● WHAT IS BEING ASKED
The expected answer holds every line from the first line of the data below through the line containing "Simulated; not a measurement.", exactly as written, and no other line.

● DATA EXTRACT
##############################

["O", 0.3208, 0.8791, 0.8327], ["O", 0.3006, 0.3388, 0.5039], ["O", 0.1037, 0.4196, 0.6616], ["O", 0.2962, 0.3546, 0.7929], ["Si", 0.6901, 0.7, 0.7709], ["O", 0.9474, 0.2132, 0.4435], ["O", 0.8502, 0.3286, 0.3078], ["Ti", 0.4553, 0.6825, 0.5093], ["O", 0.3289, 0.9728, 0.3658], ["O", 0.6457, 0.7838, 0.3822], ["O", 0.488, 0.7907, 0.4582], ["O", 0.2106, 0.7003, 0.384], ["H", 0.0112, 0.5269, 0.2262], ["H", 0.3149, 0.7309, 0.1956], ["H", 0.8087, 0.7077, 0.2437], ["H", 0.273, 0.4125, 0.2043], ["H", 0.9223, 0.2563, 0.9198], ["H", 0.6773, 0.3403, 0.8469], ["H", 0.7687, 0.9483, 0.9036], ["H", 0.7595, 0.6774, 0.8899]]}, "definitions": "The barrier for holes is the channel's valence edge less the insulator's, and that for electrons is the insulator's conduction edge less the channel's. By our own rule, the glass's valence edge passes over one filled level for every 20 anions, which in oxides usually puts it 0.2 to 0.7 eV under the highest, and with nitrogen can put it further. Its conduction edge passes over up to as many empty levels that are spread over fewer than ten atoms.", "run_times": ["r²SCAN and HSE06 on the channel in our DFT code, 2 runs (3 to 12 atoms): 10 to 58 s each on 16 vCPUs (AMD EPYC).", "melt, quench and vibrations of the glass with PET-MAD, 6 runs (120 atoms): 1,881 to 2,859 s each on 4 vCPUs (AMD EPYC).", "r²SCAN relaxation of the glass in our DFT code, 6 runs (120 atoms): 203 to 392 s each on 16 vCPUs (AMD EPYC).", "levels of the glass in our DFT code, once with HSE06 and twice with dielectric-dependent PBE0, 6 runs (120 atoms): 291 to 526 s each on 16 vCPUs (AMD EPYC, Intel Xeon).", "melt and quench of the film with PET-MAD, 16 runs (147 atoms): 1,664 to 4,268 s each on 4 vCPUs (AMD EPYC).", "relaxation of the sheet on the film with PET-MAD and D3, 16 runs (183 atoms): 338 to 1,310 s each on 4 vCPUs (AMD EPYC).", "r²SCAN+rVV10 relaxation of the stack in our DFT code, 16 runs (183 atoms): 90 to 190 s each on 16 vCPUs (AMD EPYC, Intel Xeon)."]}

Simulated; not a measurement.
{"formula": "ScV3O9", "space_group": "C2/c", "property": "shifts of the vibrations at Γ with pressure", "method": {"name": "harmonic modes at Γ, from force constants by perturbation theory in r²SCAN, in cells with 2% less and more volume, with the shape and atoms relaxed", "program": "The DFT code, with our own scripts for the modes and their slopes", "known_error": "In our tests on 14 insulators without moments, half of 62 measured slopes, all under 10 cm⁻¹ per GPa, were met within 0.4, and nine in ten within 1.1."}, "notes": ["A Grüneisen parameter is −d ln ν/d ln V, and a slope is that times the frequency over the bulk modulus, both at zero pressure and 0 K.", "Under 50 cm⁻¹ neither a Grüneisen parameter nor a slope counts as a value, since a small error in the forces can change them much.", "In our tests, two codes' Grüneisen parameters differed by up to 0.15 for lines above 170 cm⁻¹, and mostly by up to 0.4 for those from 90 to 150, and none under 90 was compared. For a line near 90 cm⁻¹ that pressure softens fast, they were −5.9 and −4.4.", "Polar modes are taken at their transverse frequencies.", "The cell's angles change too, so the axes' changes needn't add up to the volume's.", "The remaining notes are on the crystal's structure and ground state.", "In our tests on thirteen oxides of pentavalent V, the gap in r²SCAN was from 13% narrower than the measured one to 30% wider, and more often wider."], "caution": "Some of these results are doubtful; see the notes after them.", "structure": {"cell": {"a": 14.39, "b": 7.134, "c": 10.293, "beta": 125.99}, "sites": [["Sc", "4c", 0.25, 0.25, 0], ["V", "4e", 0, 0.4683, 0.25], ["V", "8f", 0.1172, 0.1023, 0.1774], ["O", "4a", 0, 0, 0], ["O", "8f", 0.0698, 0.3236, 0.1935], ["O", "8f", 0.0976, 0.3986, 0.9019], ["O", "8f", 0.1575, 0.0309, 0.8341], ["O", "8f", 0.2251, 0.1281, 0.1627]], "relaxed_in": "r²SCAN", "starting_structure": "a calculated one from the Alexandria database"}, "values": {"highest_mode_slope_cm-1_per_GPa": 4.5, "highest_mode_gruneisen_parameter": 0.14, "least_gruneisen_parameter_of_modes_from_50_cm-1": -2.2, "modes": [{"frequency_cm-1": 34, "symmetry": "Bu", "allowed_in": "infrared", "gruneisen_parameter": null, "slope_cm-1_per_GPa": null, "kinetic_energy_and_motion": "O 82%"}, {"frequency_cm-1": 65, "symmetry": "Bg", "allowed_in": "Raman", "gruneisen_parameter": 1.1, "slope_cm-1_per_GPa": 2.2, "kinetic_energy_and_motion": "O 59%, V 41%"}, {"frequency_cm-1": 65, "symmetry": "Bu", "allowed_in": "infrared", "gruneisen_parameter": -2.0, "slope_cm-1_per_GPa": -4.1, "kinetic_energy_and_motion": "O 76%, V 21%"}, {"frequency_cm-1": 69, "symmetry": "Au", "allowed_in": "infrared", "gruneisen_parameter": -2.2, "slope_cm-1_per_GPa": -4.6, "kinetic_energy_and_motion": "O 93%"}, {"frequency_cm-1": 72, "symmetry": "Au", "allowed_in": "infrared", "gruneisen_parameter": 0.4, "slope_cm-1_per_GPa": 0.9, "kinetic_energy_and_motion": "O 74%, V 20%"}, {"frequency_cm-1": 86, "symmetry": "Au", "allowed_in": "infrared", "gruneisen_parameter": 0.3, "slope_cm-1_per_GPa": 0.8, "kinetic_energy_and_motion": "V 47%, O 46%"}, {"frequency_cm-1": 95, "symmetry": "Bu", "allowed_in": "infrared", "gruneisen_parameter": -1.8, "slope_cm-1_per_GPa": -5.3, "kinetic_energy_and_motion": "O 63%, V 33%"}, {"frequency_cm-1": 111, "symmetry": "Bg", "allowed_in": "Raman", "gruneisen_parameter": -1.1, "slope_cm-1_per_GPa": -3.9, "kinetic_energy_and_motion": "O 94%"}, {"frequency_cm-1": 121, "symmetry": "Bu", "allowed_in": "infrared", "gruneisen_parameter": 0.5, "slope_cm-1_per_GPa": 1.7, "kinetic_energy_and_motion": "O 69%, V 17%"}, {"frequency_cm-1": 130, "symmetry": "Ag", "allowed_in": "Raman", "gruneisen_parameter": 0.8, "slope_cm-1_per_GPa": 3.3, "kinetic_energy_and_motion": "O 62%, V 38%"}, {"frequency_cm-1": 131, "symmetry": "Bu", "allowed_in": "infrared", "gruneisen_parameter": -0.4, "slope_cm-1_per_GPa": -1.7, "kinetic_energy_and_motion": "O 84%"}, {"frequency_cm-1": 138, "symmetry": "Au", "allowed_in": "infrared", "gruneisen_parameter": -0.4, "slope_cm-1_per_GPa": -1.9, "kinetic_energy_and_motion": "O 47%, Sc 28%, V 25%"}, {"frequency_cm-1": 148, "symmetry": "Bg", "allowed_in": "Raman", "gruneisen_parameter": -0.2, "slope_cm-1_per_GPa": -1.1, "kinetic_energy_and_motion": "O 70%, V 30%"}, {"frequency_cm-1": 153, "symmetry": "Ag", "allowed_in": "Raman", "gruneisen_parameter": -0.2, "slope_cm-1_per_GPa": -0.9, "kinetic_energy_and_motion": "O 84%, V 16%"}, {"frequency_cm-1": 161, "symmetry": "Bg", "allowed_in": "Raman", "gruneisen_parameter": 0.8, "slope_cm-1_per_GPa": 3.7, "kinetic_energy_and_motion": "O 69%, V 31%"}, {"frequency_cm-1": 183, "symmetry": "Au", "allowed_in": "infrared", "gruneisen_parameter": -0.42, "slope_cm-1_per_GPa": -2.4, "kinetic_energy_and_motion": "O 60%, Sc 30%"}, {"frequency_cm-1": 184, "symmetry": "Ag", "allowed_in": "Raman", "gruneisen_parameter": 0.13, "slope_cm-1_per_GPa": 0.8, "kinetic_energy_and_motion": "O 62%, V 38%"}, {"frequency_cm-1": 186, "symmetry": "Bg", "allowed_in": "Raman", "gruneisen_parameter": -0.31, "slope_cm-1_per_GPa": -1.7, "kinetic_energy_and_motion": "O 68%, V 32%"}, {"frequency_cm-1": 186, "symmetry": "Bu", "allowed_in": "infrared", "gruneisen_parameter": -0.05, "slope_cm-1_per_GPa": -0.3, "kinetic_energy_and_motion": "Sc 47%, O 40%"}, {"frequency_cm-1": 212, "symmetry": "Bu", "allowed_in": "infrared", "gruneisen_parameter": -0.16, "slope_cm-1_per_GPa": -1.0, "kinetic_energy_and_motion": "O 66%, Sc 21%"}, {"frequency_cm-1": 213, "symmetry": "Au", "allowed_in": "infrared", "gruneisen_parameter": 0.16, "slope_cm-1_per_GPa": 1.1, "kinetic_energy_and_motion": "O 70%, Sc 21%"}, {"frequency_cm-1": 217, "symmetry": "Ag", "allowed_in": "Raman", "gruneisen_parameter": -0.31, "slope_cm-1_per_GPa": -2.1, "kinetic_energy_and_motion": "O 82%, V 18%"}, {"frequency_cm-1": 236, "symmetry": "Bg", "allowed_in": "Raman", "gruneisen_parameter": -0.19, "slope_cm-1_per_GPa": -1.3, "kinetic_energy_and_motion": "O 95%"}, {"frequency_cm-1": 240, "symmetry": "Au", "allowed_in": "infrared", "gruneisen_parameter": -0.04, "slope_cm-1_per_GPa": -0.3, "kinetic_energy_and_motion": "O 79%"}, {"frequency_cm-1": 244, "symmetry": "Bu", "allowed_in": "infrared", "gruneisen_parameter": 0.38, "slope_cm-1_per_GPa": 2.8, "kinetic_energy_and_motion": "O 47%, Sc 36%, V 18%"}, {"frequency_cm-1": 248, "symmetry": "Ag", "allowed_in": "Raman", "gruneisen_parameter": -0.04, "slope_cm-1_per_GPa": -0.3, "kinetic_energy_and_motion": "O 88%"}, {"frequency_cm-1": 249, "symmetry": "Au", "allowed_in": "infrared", "gruneisen_parameter": 0.81, "slope_cm-1_per_GPa": 6.2, "kinetic_energy_and_motion": "Sc 54%, O 37%"}, {"frequency_cm-1": 262, "symmetry": "Bg", "allowed_in": "Raman", "gruneisen_parameter": 0.22, "slope_cm-1_per_GPa": 1.8, "kinetic_energy_and_motion": "O 78%, V 22%"}, {"frequency_cm-1": 264, "symmetry": "Au", "allowed_in": "infrared", "gruneisen_parameter": 0.28, "slope_cm-1_per_GPa": 2.3, "kinetic_energy_and_motion": "O 52%, Sc 41%"}, {"frequency_cm-1": 264, "symmetry": "Ag", "allowed_in": "Raman", "gruneisen_parameter": 0.67, "slope_cm-1_per_GPa": 5.4, "kinetic_energy_and_motion": "O 83%, V 17%"}, {"frequency_cm-1": 265, "symmetry": "Bu", "allowed_in": "infrared", "gruneisen_parameter": 0.26, "slope_cm-1_per_GPa": 2.1, "kinetic_energy_and_motion": "O 58%, Sc 24%, V 18%"}, {"frequency_cm-1": 278, "symmetry": "Ag", "allowed_in": "Raman", "gruneisen_parameter": 0.62, "slope_cm-1_per_GPa": 5.2, "kinetic_energy_and_motion": "O 83%, V 17%"}, {"frequency_cm-1": 283, "symmetry": "Bu", "allowed_in": "infrared", "gruneisen_parameter": 0.89, "slope_cm-1_per_GPa": 7.7, "kinetic_energy_and_motion": "Sc 49%, O 44%"}, {"frequency_cm-1": 287, "symmetry": "Bg", "allowed_in": "Raman", "gruneisen_parameter": 0.58, "slope_cm-1_per_GPa": 5.1, "kinetic_energy_and_motion": "O 62%, V 38%"}, {"frequency_cm-1": 302, "symmetry": "Bg", "allowed_in": "Raman", "gruneisen_parameter": -0.17, "slope_cm-1_per_GPa": -1.6, "kinetic_energy_and_motion": "O 85%"}, {"frequency_cm-1": 306, "symmetry": "Au", "allowed_in": "infrared", "gruneisen_parameter": 0.28, "slope_cm-1_per_GPa": 2.6, "kinetic_energy_and_motion": "O 81%"}, {"frequency_cm-1": 311, "symmetry": "Bu", "allowed_in": "infrared", "gruneisen_parameter": 0.21, "slope_cm-1_per_GPa": 2.0, "kinetic_energy_and_motion": "O 84%"}, {"frequency_cm-1": 321, "symmetry": "Au", "allowed_in": "infrared", "gruneisen_parameter": -0.05, "slope_cm-1_per_GPa": -0.5, "kinetic_energy_and_motion": "O 90%"}, {"frequency_cm-1": 326, "symmetry": "Ag", "allowed_in": "Raman", "gruneisen_parameter": 0.71, "slope_cm-1_per_GPa": 7.1, "kinetic_energy_and_motion": "O 98%"}, {"frequency_cm-1": 326, "symmetry": "Bg", "allowed_in": "Raman", "gruneisen_parameter": 1.06, "slope_cm-1_per_GPa": 10.6, "kinetic_energy_and_motion": "O 74%, V 26%"}, {"frequency_cm-1": 329, "symmetry": "Bu", "allowed_in": "infrared", "gruneisen_parameter": -0.23, "slope_cm-1_per_GPa": -2.3, "kinetic_energy_and_motion": "O 80%, V 16%"}, {"frequency_cm-1": 338, "symmetry": "Au", "allowed_in": "infrared", "gruneisen_parameter": 0.27, "slope_cm-1_per_GPa": 2.7, "kinetic_energy_and_motion": "O 84%"}, {"frequency_cm-1": 346, "symmetry": "Bu", "allowed_in": "infrared", "gruneisen_parameter": 1.01, "slope_cm-1_per_GPa": 10.7, "kinetic_energy_and_motion": "O 69%, Sc 18%"}, {"frequency_cm-1": 355, "symmetry": "Au", "allowed_in": "infrared", "gruneisen_parameter": 0.81, "slope_cm-1_per_GPa": 8.8, "kinetic_energy_and_motion": "O 66%, Sc 20%"}, {"frequency_cm-1": 361, "symmetry": "Ag", "allowed_in": "Raman", "gruneisen_parameter": 0.35, "slope_cm-1_per_GPa": 3.9, "kinetic_energy_and_motion": "O 84%, V 16%"}, {"frequency_cm-1": 362, "symmetry": "Bu", "allowed_in": "infrared", "gruneisen_parameter": 1.14, "slope_cm-1_per_GPa": 12.6, "kinetic_energy_and_motion": "O 65%, V 19%, Sc 16%"}, {"frequency_cm-1": 365, "symmetry": "Au", "allowed_in": "infrared", "gruneisen_parameter": 0.87, "slope_cm-1_per_GPa": 9.7, "kinetic_energy_and_motion": "O 68%, Sc 23%"}, {"frequency_cm-1": 372, "symmetry": "Ag", "allowed_in": "Raman", "gruneisen_parameter": 0.73, "slope_cm-1_per_GPa": 8.2, "kinetic_energy_and_motion": "O 88%"}, {"frequency_cm-1": 396, "symmetry": "Au", "allowed_in": "infrared", "gruneisen_parameter": 0.72, "slope_cm-1_per_GPa": 8.7, "kinetic_energy_and_motion": "O 77%"}, {"frequency_cm-1": 398, "symmetry": "Bu", "allowed_in": "infrared", "gruneisen_parameter": 0.66, "slope_cm-1_per_GPa": 8.1, "kinetic_energy_and_motion": "O 80%"}, {"frequency_cm-1": 411, "symmetry": "Bg", "allowed_in": "Raman", "gruneisen_parameter": 0.89, "slope_cm-1_per_GPa": 11.2, "kinetic_energy_and_motion": "O 79%, V 21%"}, {"frequency_cm-1": 476, "symmetry": "Ag", "allowed_in": "Raman", "gruneisen_parameter": 0.2, "slope_cm-1_per_GPa": 2.9, "kinetic_energy_and_motion": "V 54%, O 46%"}, {"frequency_cm-1": 481, "symmetry": "Bg", "allowed_in": "Raman", "gruneisen_parameter": 0.12, "slope_cm-1_per_GPa": 1.7, "kinetic_energy_and_motion": "V 62%, O 38%"}, {"frequency_cm-1": 493, "symmetry": "Au", "allowed_in": "infrared", "gruneisen_parameter": 0.44, "slope_cm-1_per_GPa": 6.7, "kinetic_energy_and_motion": "V 53%, O 43%"}, {"frequency_cm-1": 520, "symmetry": "Ag", "allowed_in": "Raman", "gruneisen_parameter": 0.36, "slope_cm-1_per_GPa": 5.7, "kinetic_energy_and_motion": "V 76%, O 24%"}, {"frequency_cm-1": 548, "symmetry": "Bu", "allowed_in": "infrared", "gruneisen_parameter": 0.43, "slope_cm-1_per_GPa": 7.2, "kinetic_energy_and_motion": "V 66%, O 33%"}, {"frequency_cm-1": 570, "symmetry": "Bg", "allowed_in": "Raman", "gruneisen_parameter": 0.42, "slope_cm-1_per_GPa": 7.3, "kinetic_energy_and_motion": "V 75%, O 25%"}, {"frequency_cm-1": 683, "symmetry": "Bu", "allowed_in": "infrared", "gruneisen_parameter": 0.52, "slope_cm-1_per_GPa": 10.8, "kinetic_energy_and_motion": "O 82%, V 18%; stretches V–O"}, {"frequency_cm-1": 759, "symmetry": "Bg", "allowed_in": "Raman", "gruneisen_parameter": 0.43, "slope_cm-1_per_GPa": 9.9, "kinetic_energy_and_motion": "O 75%, V 25%; stretches V–O"}, {"frequency_cm-1": 777, "symmetry": "Au", "allowed_in": "infrared", "gruneisen_parameter": 0.3, "slope_cm-1_per_GPa": 7.1, "kinetic_energy_and_motion": "O 72%, V 26%; stretches V–O"}, {"frequency_cm-1": 815, "symmetry": "Ag", "allowed_in": "Raman", "gruneisen_parameter": 0.32, "slope_cm-1_per_GPa": 7.9, "kinetic_energy_and_motion": "O 71%, V 29%; stretches V–O"}, {"frequency_cm-1": 825, "symmetry": "Bu", "allowed_in": "infrared", "gruneisen_parameter": 0.32, "slope_cm-1_per_GPa": 8.0, "kinetic_energy_and_motion": "O 70%, V 29%; stretches V–O"}, {"frequency_cm-1": 840, "symmetry": "Au", "allowed_in": "infrared", "gruneisen_parameter": 0.23, "slope_cm-1_per_GPa": 5.9, "kinetic_energy_and_motion": "O 70%, V 29%; stretches V–O"}, {"frequency_cm-1": 875, "symmetry": "Bu", "allowed_in": "infrared", "gruneisen_parameter": 0.19, "slope_cm-1_per_GPa": 5.1, "kinetic_energy_and_motion": "O 65%, V 34%; stretches V–O"}, {"frequency_cm-1": 875, "symmetry": "Bg", "allowed_in": "Raman", "gruneisen_parameter": 0.26, "slope_cm-1_per_GPa": 7.0, "kinetic_energy_and_motion": "O 67%, V 33%; stretches V–O"}, {"frequency_cm-1": 879, "symmetry": "Ag", "allowed_in": "Raman", "gruneisen_parameter": 0.29, "slope_cm-1_per_GPa": 7.7, "kinetic_energy_and_motion": "O 66%, V 34%; stretches V–O"}, {"frequency_cm-1": 888, "symmetry": "Au", "allowed_in": "infrared", "gruneisen_parameter": 0.28, "slope_cm-1_per_GPa": 7.5, "kinetic_energy_and_motion": "O 64%, V 35%; stretches V–O"}, {"frequency_cm-1": 890, "symmetry": "Bu", "allowed_in": "infrared", "gruneisen_parameter": 0.17, "slope_cm-1_per_GPa": 4.8, "kinetic_energy_and_motion": "O 64%, V 35%; stretches V–O"}, {"frequency_cm-1": 982, "symmetry": "Bg", "allowed_in": "Raman", "gruneisen_parameter": 0.14, "slope_cm-1_per_GPa": 4.2, "kinetic_energy_and_motion": "O 86%; stretches V–O"}, {"frequency_cm-1": 986, "symmetry": "Ag", "allowed_in": "Raman", "gruneisen_parameter": 0.22, "slope_cm-1_per_GPa": 6.6, "kinetic_energy_and_motion": "O 95%; stretches V–O"}, {"frequency_cm-1": 987, "symmetry": "Au", "allowed_in": "infrared", "gruneisen_parameter": 0.17, "slope_cm-1_per_GPa": 5.2, "kinetic_energy_and_motion": "O 92%; stretches V–O"}, {"frequency_cm-1": 997, "symmetry": "Bu", "allowed_in": "infrared", "gruneisen_parameter": 0.12, "slope_cm-1_per_GPa": 3.6, "kinetic_energy_and_motion": "O 95%; stretches V–O"}, {"frequency_cm-1": 1007, "symmetry": "Au", "allowed_in": "infrared", "gruneisen_parameter": 0.12, "slope_cm-1_per_GPa": 3.7, "kinetic_energy_and_motion": "O 93%; stretches V–O"}, {"frequency_cm-1": 1011, "symmetry": "Ag", "allowed_in": "Raman", "gruneisen_parameter": 0.1, "slope_cm-1_per_GPa": 3.1, "kinetic_energy_and_motion": "O 84%, V 16%; stretches V–O"}, {"frequency_cm-1": 1036, "symmetry": "Bg", "allowed_in": "Raman", "gruneisen_parameter": 0.14, "slope_cm-1_per_GPa": 4.5, "kinetic_energy_and_motion": "O 74%, V 26%; stretches V–O"}], "bulk_modulus_GPa": 33, "percent_change_of_axes_for_1_percent_of_volume": {"a": 0.45, "b": 0.14, "c": 0.46}}, "ground_state": {"method": "r²SCAN", "program": "dft", "energy_above_hull_meV_per_atom": 0, "magnetic_order": "none"}, "notes_on_the_results": {"notes": ["In its harmonic spectrum, by frozen waves, a mode at Γ or on the zone's boundary is too soft, beside the calculation's noise, to be sure of its frequency or that it's real."]}, "run_times": {"this_property": ["r²SCAN relaxation in a fixed cell, 7 runs (26 atoms, 108 k-points): from 23 s (2 steps) to 38 s (5 steps) on 16 vCPUs (AMD EPYC), summing to 3.6 min.", "r²SCAN DFPT Γ-point phonons with their ground state, 3 runs (26 atoms, 24 k-points): 48 to 98 s each on 16 vCPUs (Intel Xeon), summing to 3.4 min.", "Together these used 1.9 vCPU-hours."]}}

##############################

● OUTPUT FOR THIS EXERCISE
["O", 0.3208, 0.8791, 0.8327], ["O", 0.3006, 0.3388, 0.5039], ["O", 0.1037, 0.4196, 0.6616], ["O", 0.2962, 0.3546, 0.7929], ["Si", 0.6901, 0.7, 0.7709], ["O", 0.9474, 0.2132, 0.4435], ["O", 0.8502, 0.3286, 0.3078], ["Ti", 0.4553, 0.6825, 0.5093], ["O", 0.3289, 0.9728, 0.3658], ["O", 0.6457, 0.7838, 0.3822], ["O", 0.488, 0.7907, 0.4582], ["O", 0.2106, 0.7003, 0.384], ["H", 0.0112, 0.5269, 0.2262], ["H", 0.3149, 0.7309, 0.1956], ["H", 0.8087, 0.7077, 0.2437], ["H", 0.273, 0.4125, 0.2043], ["H", 0.9223, 0.2563, 0.9198], ["H", 0.6773, 0.3403, 0.8469], ["H", 0.7687, 0.9483, 0.9036], ["H", 0.7595, 0.6774, 0.8899]]}, "definitions": "The barrier for holes is the channel's valence edge less the insulator's, and that for electrons is the insulator's conduction edge less the channel's. By our own rule, the glass's valence edge passes over one filled level for every 20 anions, which in oxides usually puts it 0.2 to 0.7 eV under the highest, and with nitrogen can put it further. Its conduction edge passes over up to as many empty levels that are spread over fewer than ten atoms.", "run_times": ["r²SCAN and HSE06 on the channel in our DFT code, 2 runs (3 to 12 atoms): 10 to 58 s each on 16 vCPUs (AMD EPYC).", "melt, quench and vibrations of the glass with PET-MAD, 6 runs (120 atoms): 1,881 to 2,859 s each on 4 vCPUs (AMD EPYC).", "r²SCAN relaxation of the glass in our DFT code, 6 runs (120 atoms): 203 to 392 s each on 16 vCPUs (AMD EPYC).", "levels of the glass in our DFT code, once with HSE06 and twice with dielectric-dependent PBE0, 6 runs (120 atoms): 291 to 526 s each on 16 vCPUs (AMD EPYC, Intel Xeon).", "melt and quench of the film with PET-MAD, 16 runs (147 atoms): 1,664 to 4,268 s each on 4 vCPUs (AMD EPYC).", "relaxation of the sheet on the film with PET-MAD and D3, 16 runs (183 atoms): 338 to 1,310 s each on 4 vCPUs (AMD EPYC).", "r²SCAN+rVV10 relaxation of the stack in our DFT code, 16 runs (183 atoms): 90 to 190 s each on 16 vCPUs (AMD EPYC, Intel Xeon)."]}

Simulated; not a measurement.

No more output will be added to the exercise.